Pots should be designed with all aspects of production carrying their own efficiency and contributing to an eventual profit. Potters should use clay bodies, glazes, kiln firing atmospheres, temperatures, and decorative techniques with wide tolerances and increased success rates. Reliability and consistency should be the basis for choosing equipment, materials and techniques. Clay bodies and glazes with narrow tolerances in terms of firing temperatures or kiln atmosphere conditions will not produce reliable consistent pottery. Glazes with short maturing ranges, which can easily be under- or over-fired, will not be reliable or profitable. If a favorite glaze or clay body depends on firing exactly to a specific pyrometric cone and does not do well at one cone lower or higher, the glaze or clay body should be dropped from the production line.
For potters firing with hydrocarbon-based fuels, such as natural gas propane, wood, oil or coal, kiln atmosphere that is not consistent can hinder the production of pottery. Many potters face a situation where they publish a catalog of their work or send out actual samples and cannot reproduce the pottery in subsequent firings. Much time and labor is lost in trying to correct inconsistent kiln firings. Any planning and organization of production, marketing, advertising and distribution will yield an efficient production pottery.

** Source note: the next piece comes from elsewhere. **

With r2SCAN+rVV10, we obtain for the etch step (*O)3SiF + HF(g) + iPrOH(g) → (*O)2SiF2 + *OH + CH3(CH(CH3)(OH))(g) (HF breaking the Si-O back bond, with iPrOH as the proton's relay) on a-SiO$_2$ (4.1 OH/nm²) (at the Si that starts bonded to F at 1.58, O at 1.60, O at 1.61 and O at 1.63 Å, whose 1.61 Å bond breaks, 1.45 nm² cell) (remark: one patch of a glass that a learned potential made; one site of one small amorphous model; the reference surface relaxed to a lower form; the surface is metastable, as it has a lower form) a pre-reaction highest occupied energy level of the slab with respect to vacuum of -8.31 eV, a position of the slab's lowest empty level prior to reaction, with the vacuum level set to zero of -2.09 eV, a highest occupied energy level of the slab relative to vacuum after the reaction step and removal of any gaseous product of -8.11 eV and a vacuum-aligned lowest unoccupied level of the product slab, free of gaseous products of -1.93 eV.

The people who do best selling their pottery, meaning they produce a profit, usually have some informal or formal business training. Those who incur losses are often lacking in business principals or actual experience in the marketplace. They often have a superficial romantic idea about making pottery and selling it. While this view is nice, it does not go to a deeper understanding of the common business practices that are needed whether you sell pottery, books, bread or any other commodity. The individual skill of the potter often does not translate into operating a profitable ceramics business. In fact, beautifully produced pottery-if not priced and marketed correctly-can often find the potter working for pennies per hour. The high failure rate of any startup business is certainly a sobering thought.
The best advice for any potter interested in selling their work is to find a pottery that is making a profit and apprentice yourself to this enterprise. Lacking that option, potters should enroll in a local college and take business courses.